Over the last six months, Jaspert, Lamb and Co can’t even decide whether they’ve demoted or expelled certain people. That’s not leadership. It’s a disgrace. If people are trusted to choose me as the Debian Project Leader, I guarantee that no other volunteer will be put through such intimidation and shaming ever again.

After writing a blog about human rights in January, it is Jaspert who censored it from Planet Debian just hours later:

Many people were mystified. Why would my blog post about human rights be censored by Debian? People have been scratching their heads trying to work out how it could even remotely violate the code of conduct. Is it because the opening quote came from Jaspert himself and he didn’t want his cavalier attitude put under public scrutiny?

This is not involving anything from the universal declaration of human rights. We are simply a project of volunteers which is free to chose its members as it wishes.

which is a convenient way of eliminating competitors.
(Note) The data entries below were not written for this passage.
Computed values

| Crystal | Space group | Functional | Volume [Å³ per atom] | measured |
|---|---|---|---|---|
| Rb2MgSnO4 | I-4 | r²SCAN | 18.2 | - |
| La2NdCuAl2O9 | P2/c | r²SCAN | 11.0 | - |
| wurtzite BeS | - | r²SCAN | 14.5 | - |
| CsBeAl2SbTe3 | C2221 | HSE06+D3 | 29.5 | - |
| CaHf2N3 | Fddd | r²SCAN | 12.3 | - |
| Pt2BiSb | P-6m2 | rev-vdW-DF2 | 22.3 | - |
| K3NiO2 | P41212 | r²SCAN | 20.8 | volume 21.34 Å³/atom (diffraction) |
| NiCu11Ge4 | P21/m | HSE06 | 12.6 | - |
| Be7Ge8SiP16 | P-4 | r²SCANh | 17.5 | - |
| PdHfS2 | P3m1 | r²SCAN+rVV10 | 19.0 | - |
| Ca10Ti9H4O26 | Pm | r²SCANh | 11.4 | - |
| NdYB2N4 | P1 | r²SCAN | 11.7 | - |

| Crystal | Space group | Case | Functional | Work function [eV] |
|---|---|---|---|---|
| CsCl-type AlRh | - | (210) surface plane | DFT-r2SCAN | 4.26 |
| PtAcSi | P6_3/mmc | (0001) surface plane | DFT-r2SCAN | 1.84 |
| Pb5Rh3Rb2 | R-3m | (0001) surface plane | DFT-PBE | 1.49 |
| B19 IrMo | Pmma | (101) surface plane | DFT-r2SCAN | 4.42 |
| CaScGe2 | Pmmn | (001) surface | DFT-r2SCAN | 2.07 |
| PdRuCa2 | Fm-3m | (331) surface plane | r²SCAN+rVV10 | 2.71 |
| Sn2Hf4NaSi | I4/mcm | (110) surface plane | DFT-r2SCAN | 3.66 |
| BaNiSi2 | Cmcm | (110) surface, no spin | DFT-r2SCAN | 2.09 |
| GeIrS | Pca2_1 | (010) surface plane | r²SCAN+rVV10 | 5.34 |
| Pt2ScBa | P2_1/m | (001) surface plane | DFT-r2SCAN | 2.31 |
| Ba2IrGa | Pmmn | (001) surface | DFT-r2SCAN | 1.86 |
| SnAlZr | P4/nmm | (001) surface plane | DFT-r2SCAN | 4.02 |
Calculations on TlCaSeI in No. 160 with DFT-LDA yield a static dielectric constant of 11.4.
According to HISS, ZrTiMoN₃ (P312) has an atomic volume of 10.4 Å³/atom.

At the PET-OMat-S (machine-learned potential) level, Rb₂KTlI₄ (P2/m) shows a lowest zone-centre optic mode frequency (negative when imaginary) of 22.09 cm⁻¹.

At the DFT (PBEsol) level, MoV2TaC4 (R3m) shows a bulk modulus K of 330 GPa.

At the PET-MAD-S 1.6 (machine-learned potential) level, Na₂PtSe₂ (Cmc2₁) shows an atomic volume of 22.6 Å³/atom.

According to HSE06 hybrid DFT, Zr₂Te₃SeCl₄ (Cm) (sheared by +3% between the [100] and [010] axes) (remark: doubtful: two programs disagree under PBEsol) has a calculated bandgap of 1.74 eV.

According to PET-OMAD-S+D3(BJ) (machine-learned potential), WMo3Se8 (P-6m2) (+1.5% uniaxial strain along [11-20]) has a lowest zone-centre optic mode frequency (negative when imaginary) of 21.35 cm⁻¹.

According to DSH, CsLaTe2 (R3m) (-1.2% uniaxial strain along [11-20]) has a calculated bandgap of 2.77 eV.

At the DFT (PBEsol) level, Rb₂KInBr₄ (P2/m) (+2% uniaxial deformation along [001], cell otherwise fixed) (remark: without LO-TO splitting) shows a highest optical phonon frequency at Γ of 116 cm⁻¹.

At the MACE-MPA-0 (machine-learned potential) level, VCu₅ (Cmmm) (remark: not the ground state) shows a lowest zone-centre optic mode frequency (negative when imaginary) of 136.5 cm⁻¹.

According to r2SCAN meta-GGA, Zr₃Pd₂PtZn₃In₃ (Imm2) has an atomic volume of 17.8 Å³/atom.

According to r2SCAN meta-GGA, MoNi2Zn (P4/mmm) has an atomic volume of 12.2 Å³/atom.

According to MACE-MPA-0 (machine-learned potential), CaAgBiO₄ (I4̄) has an atomic volume of 21.7 Å³/atom.

According to r2SCAN+SOC, La₄AuGa (P4/mmm) has a formation enthalpy of -0.47 eV/atom.

According to r2SCAN+D3(BJ), Sb₂OSe₂ (C2/m) has a lowest zone-centre optic mode frequency (negative when imaginary) of 36.13 cm⁻¹.

At the r2SCAN meta-GGA level, Ga2NAs (P3m1) (+1% biaxial strain in the (0001) plane) shows an atomic volume of 16.9 Å³/atom.

At the AM05 level, ordered MgTe₀.₂₅Se₀.₇₅ (Pm3̄m) shows a formation enthalpy of -1.09 eV/atom.

At the HSE06 hybrid DFT level, chalcostibite copper antimony disulfide shows a calculated E_g^dir of 1.611 eV. Measurements on it find a smallest direct gap of 1.41 eV (orthorhombic chalcostibite, powder, UV-VIS-NIR diffuse reflectance).

According to PBEsol+DMFT, MgCuO2 (Cmme) has a maximum long-time d-shell magnetic moment in the paramagnetic phase of 0.869 μB and a maximum equal-time d-shell moment of 0.939 μB.

According to HSE06 hybrid DFT, YAu₂Si₂ (I4/mmm) has a DOS within ~0.2 eV of E_F of 0.180 states/eV per atom.

At the DFT (PBEsol) level, Ag₂Au₂SnPbO₄ (C2) ((001) biaxial strain, ε_∥ = +1%, ε_⊥ = 0) shows a lowest zone-centre optic mode frequency (negative when imaginary) of 25.46 cm⁻¹.

At the DFT-LDA level, ordered Sr₀.₅Ba₀.₅Br (R3̄m) (lattice fixed to that of SrCaBr₂) shows a lowest zone-centre optic mode frequency (negative when imaginary) of -38.33 cm⁻¹.

At the HSE06 hybrid DFT level, Pt₂Fe₇ (P3̄1m) shows a calculated bandgap of 0.00 eV.

According to r2SCAN+D3(BJ)-ATM, MgVBr₄ (P2/m) has a maximum spin magnetic moment on a single atom of 2.700 μB.

At the r2SCAN meta-GGA level, Zn₂Cd₂STe₃ (C2) shows an ε_∞ (isotropic average) of 7.290 and a zero-frequency electronic refractive index (directional average) of 2.700.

First-principles data

Task: estimate the PBE+D3(BJ) result for Ga$_{3}$InSe$_{4}$ in P1.
Answer: ρ$_{calc}$ 5.581 g/cc, average nearest-neighbor distance ⟨d$_{NN}$⟩ 2.515 Å, lattice parameter a 5.758 Å, b 6.153 Å, lattice parameter c 6.153 Å and In–neighbour distance averaged over the 4 closest atoms 2.660 Å

Q: What does DFT-PBEsol give for AgRb$_{2}$SbCl$_{6}$ in Fm-3m?
A: The ρ$_{calc}$ is 3.514 g/cc, the average nearest-neighbor distance ⟨d$_{NN}$⟩ is 2.842 Å, the lattice parameter a is 10.51 Å and the Rb–neighbour distance averaged over the 12 closest atoms is 3.714 Å.

Q: What does DFT-PBEsol give for Pd$_{6}$Si$_{2}$Ge in P-6?
A: The ρ$_{calc}$ is 9.998 g/cc, the average nearest-neighbor distance ⟨d$_{NN}$⟩ is 2.472 Å, the lattice parameter a is 6.538 Å, the lattice parameter c is 3.443 Å, the Ge–neighbour distance averaged over the 9 closest atoms is 2.641 Å and the Si–neighbour distance averaged over the 9 closest atoms is 2.500 Å.

Q: What does DFT-r2SCAN give for Sn$_{2}$Cd$_{2}$AsP$_{3}$ in C2?
A: The ρ$_{calc}$ is 4.993 g/cc, the average nearest-neighbor distance ⟨d$_{NN}$⟩ is 2.548 Å, the lattice parameter a is 13.13 Å, the b is 5.969 Å, the lattice parameter c is 5.999 Å and the ∠(a, c) of the conventional cell is 117.0 degrees.

Q: What does DFT-PBE give for Cd3Mg2ZnS4Se2 in P3m1?
A: The ρ$_{calc}$ is 4.037 g/cc, the average nearest-neighbor distance ⟨d$_{NN}$⟩ is 2.502 Å, the lattice parameter a is 4.154 Å, the lattice parameter c is 20.29 Å, the Zn–neighbour distance averaged over the 4 closest atoms is 2.485 Å and the Mg–neighbour distance averaged over the 4 closest atoms is 2.534 Å.

Task: estimate the DFT-PBE result for Mg$_{4}$Si$_{3}$GeN$_{8}$ in P1.
Answer: ρ$_{calc}$ 3.394 g/cc, average nearest-neighbor distance ⟨d$_{NN}$⟩ 1.849 Å, lattice parameter a 5.084 Å, b 5.379 Å, lattice parameter c 6.550 Å and Ge–neighbour distance averaged over the 4 closest atoms 1.881 Å

Q: What does DFT-PBEsol give for ZrTaMo2Si8 in C222?
A: The ρ$_{calc}$ is 6.677 g/cc, the average nearest-neighbor distance ⟨d$_{NN}$⟩ is 2.530 Å, the lattice parameter a is 8.382 Å, the b is 8.620 Å, the lattice parameter c is 4.742 Å and the Mo–neighbour distance averaged over the 14 closest atoms is 2.847 Å.

Task: estimate the DFT-PBE result for Sc$_{4}$Al$_{2}$YN$_{7}$ in C2/m.
Answer: ρ$_{calc}$ 4.438 g/cc, average nearest-neighbor distance ⟨d$_{NN}$⟩ 2.175 Å, lattice parameter a 10.47 Å, b 3.151 Å, lattice parameter c 9.608 Å and ∠(a, c) of the conventional cell 96.44 degrees

Q: What does DFT-PBE give for Ag2Cd in P63/mmc?
A: The ρ$_{calc}$ is 9.082 g/cc, the average nearest-neighbor distance ⟨d$_{NN}$⟩ is 2.874 Å, the lattice parameter a is 5.647 Å, the lattice parameter c is 8.692 Å and the Ag–neighbour distance averaged over the 6 closest atoms is 2.784 Å.

Task: estimate the DFT-PBE result for Pb$_{2}$InTlI$_{6}$ in Amm2.
Answer: ρ$_{calc}$ 5.733 g/cc, average nearest-neighbor distance ⟨d$_{NN}$⟩ 3.304 Å, lattice parameter a 11.96 Å, b 4.689 Å, lattice parameter c 15.44 Å and Tl–neighbour distance averaged over the 8 closest atoms 3.745 Å

Task: estimate the PBE+D3(BJ) result for Ti$_{2}$S$_{2}$TeSe in Pm.
Answer: ρ$_{calc}$ 4.907 g/cc, average nearest-neighbor distance ⟨d$_{NN}$⟩ 2.481 Å, Se–neighbour distance averaged over the 3 closest atoms 2.563 Å and Te–neighbour distance averaged over the 3 closest atoms 2.776 Å

Q: What does DFT-r2SCAN give for Cd2Hg6SSeTe6 in Pm?
A: The ρ$_{calc}$ is 7.157 g/cc, the average nearest-neighbor distance ⟨d$_{NN}$⟩ is 2.727 Å, the lattice parameter a is 6.417 Å, the b is 9.118 Å, the lattice parameter c is 9.140 Å and the ∠(a, c) of the conventional cell is 90.03 degrees.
* the aqueous equilibrium [SiO2(OH)2]²⁻ + C2H6O2 ⇌ [SiO2(C2H5O2)(OH)]²⁻ + H2O, ligand, in any protonation state: ethylene glycol: LC-ωPBE-D3(BJ)/SMD//B3LYP-D4 with no outer waters (remark: not checked against measurements, and ωB97M-V/SMD's mean absolute error on binding constants is 8.1 log units) log10 equilibrium constant (25 °C) 1.7
* gaseous SiH2(OMe)2, name: dimethoxysilane: binary-encounter-Bethe (BEB) theory on Hartree-Fock orbitals with an ωB97M-V threshold (remark: not checked against measurements) rate coefficient for ionization by electron impact (Maxwell–Boltzmann distribution, k_BT_e = 2 eV) 1.3e-16 m³/s, rate coefficient for ionization by electron impact (Maxwell–Boltzmann distribution, k_BT_e = 3 eV) 1.4e-15 m³/s, rate coefficient for ionization by electron impact (Maxwell–Boltzmann distribution, k_BT_e = 5 eV) 1.1e-14 m³/s, rate coefficient for ionization by electron impact (Maxwell–Boltzmann distribution, k_BT_e = 10 eV) 6.8e-14 m³/s
* C at the coincidence interface of Rh(111) with β-Si3N4(0001), one solute atom per 1.56 nm², matched at 25:3 surface cells, rotated by 30°, Si3N4 strained by 2% and 2%: DFT-PBEsol (remark: not checked against measurements; an idealized interface, with no sites tried inside the Si3N4) segregation energy at the most stable site, relative to an interstitial site in bulk Rh (negative = favorable segregation) -0.85 eV
* AlN(0001), with NH2 on three in four of the top Al atoms and NH3 on the rest, (ethylcyclopentadienyl)(pyrrolyl)ruthenium adsorbed, 1.00 nm² cell, gas at 10 Pa: transition-state theory on ωB97M-V//r²SCAN+rVV10 (remark: not checked against measurements; the polar slab has an unscreened field) common logarithm of the fraction of sites occupied by the intact molecule at equilibrium at 250 °C, disregarding reactions -6.0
Simulation summary

Gd3Mg [I4/mmm]; DFT-PBE; bulk modulus B_0 34 GPa
Cs2ScIO6 [#225]; r2SCAN+rVV10; ΔE_f -1.66 eV per atom
Ra2SrMoO6 (radium strontium molybdenum oxide) [#186]; DFT (r2SCAN); average volume per atom 17.8 Å³ per atom
Cs3NbTe4 (cesium niobium telluride) [#114]; DFT (r2SCAN); computed band gap 1.65 eV
MgNiFeO4 (magnesium nickel iron oxide) [#74]; r2SCAN+U; maximum local magnetic moment 3.92 Bohr magnetons; saturation magnetic polarisation J_s 0.95 T; modulus of the electron spin polarization P(E_F) 100 %; energy gain of the FM state over the most stable alternative spin configuration 10 meV per magnetic atom
Ti-Ni-In compound Ti2Ni2In [#136]; DFT (r2SCAN); average volume per atom 14.7 Å³ per atom
KScW2O8 [P-3m1]; DFT (r2SCAN); modulus of rigidity 20.7 GPa; elastic modulus 53 GPa
V-Fe-Co compound VFeCo2 [#123]; DFT (r2SCAN); crystal density 7.95 g/cm³; energy above the convex hull of competing phases 16 meV atom⁻¹; cohesive energy per atom 4.87 eV per atom; DOS at E_F 0.41 per eV per atom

## TiSnSSe$_3$ (Cm)
optB88-vdW results
atomic volume: 24.3 A^3/atom

## In$_4$GeS$_3$ (I4/mmm), +2% uniaxial strain along [100], other dimensions held
DFT-PBEsol results
lowest zone-centre optic mode frequency (negative when imaginary): 39.45 cm-1

## Hf4CuGaC2 (P-6m2)
SevenNet-0 (machine-learned potential) results
lowest zone-centre optic mode frequency (negative when imaginary): 38.31 cm-1

## NiGeSb (R-3m), on the lattice of NiSnSb
DFT (LDA) results
N(E) within ~0.2 eV of E$_F$: 0.611 states/eV per atom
Calculated properties

PBEsol predicts that ordered Cd0.5Zn0.5O(11-20) [P3m1, #156] (5.1 Å thick film) has a surface energy σ of 0.81 J/m².

r2SCAN+D3(BJ) gives an atomically thin sheet of CuSnO2 [P4mm, #99] (2 layers thick) (remark: doubtful) a density of electronic states g(E) within roughly 0.2 eV on either side of the Fermi level of 0.250 states/eV per atom.

RPBE predicts that neutral V_{Al} in Ga2AlPAs2 [I-4m2, #119] (+2% biaxial strain in the (001) plane of the ordered structure, 30-atom supercell) (remark: doubtful: the moment doesn't fit the electron count, so bands are partly filled on this k-mesh) has a M_tot per cell of 0.757 μ_B and a highest spin moment of any atom of 0.049 μ_B.

PBE predicts that Ag_{Si} in stishovite (SiO2) (substituted fraction x = 1/8) (remark: doubtful: it includes the strain energy of another functional's geometry) has a substitution energy E_sub of 10.56 eV.

PBE gives CsCl-type CsI(110) (9.9 Å thick film) a surface energy σ of 0.11 J/m².

PBE+rVV10L predicts that TaNb2Ge6 [C222] has a density of electronic states g(E) within roughly 0.4 eV on either side of the Fermi level of 0.358 states/eV per atom.

PBEsol gives a neutral P vacancy in Al2PAs [R3m] (52-atom cell, from the pure elements) (remark: doubtful: it includes the strain energy of another functional's geometry) a ΔEf of 3.92 eV.

HSE06 predicts that zinc-blende BP(110) [F-43m, #216] (6.4 Å thick film) has a CBM depth below vacuum of 4.87 eV.

PBE gives Li2ZnSi3(11-20) [P3m1, #156] (4.1 Å thick film) an average nearest-neighbour interatomic distance of 2.436 angstrom, a slab thickness between the outermost nuclei of 2.739 angstrom and a shortest interatomic distance d_min of 2.329 angstrom.

r2SCAN predicts that C40 TaGe2(0001) (11.2 Å thick film) has a vacuum work function of 4.37 eV.

PET-MAD-S 1.6 (machine-learned potential) gives HfZr2N4 [Imma, #74] a bulk modulus B0 of 221 GPa.

PET-MAD-S 1.6 (machine-learned potential) predicts that an atomically thin sheet of ordered Al0.5Ga0.5Se has an average two-dimensional elastic modulus E2D of 73.19 N/m.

Computed values

With hybrid DFT (HSE06), we obtain for C6H6O7 (P2_12_12_1, no. 19) a calculated direct band gap of 6.28 eV and a calculated energy gap including spin-orbit interaction of 6.26 eV.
First-principles data

According to PET-MAD-S 1.6 (machine-learned potential), RbTlP (space group C2/m) has a mean atomic volume of 30.5 Å3/atom.

According to DFT (PBEsol), cubic YOH (space group F$\bar{4}$3m) has a mean atomic volume of 12.0 Å3/atom.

After trampling on my blog and my nomination for the DPL election, it is simply a coincidence that Jaspert was the next to put his hand up and nominate.

In Jonathan Carter’s blog about his candidacy, he quotes Ian Murdock:

You don’t want design by committee, but you want to tap in to the wisdom of the crowd…. the crowd is the most intelligent of all.

If that is true, why is a committee of just three people, one of whom is a candidate, telling the crowd who they can and can’t vote for?

If that isn’t a gerrymander, what is?

Following through on the threat

If you are going to use veiled threats to keep your developers in line, every now and then, you have to follow through, as Jaspert has done recently using his DAM position to make defamatory statements in the press.

If Jaspert’s organization really is willing to threaten and shame volunteers and denounce human rights, as he did in this quote, then I wouldn’t want to be a part of it anyway, consider this my retirement and resignation and eliminate any further questions about my status. Nonetheless, I remain an independent Debian Developer just as committed to serving Debian users as ever before. Voters: 0, Cabals: 6.

I remain ready and willing to face “None of the above” and any other candidate, serious or otherwise, on a level playing field, to serve those who would vote for me over and above those who seek to blackmail me and push me around with secret evidence and veiled threats.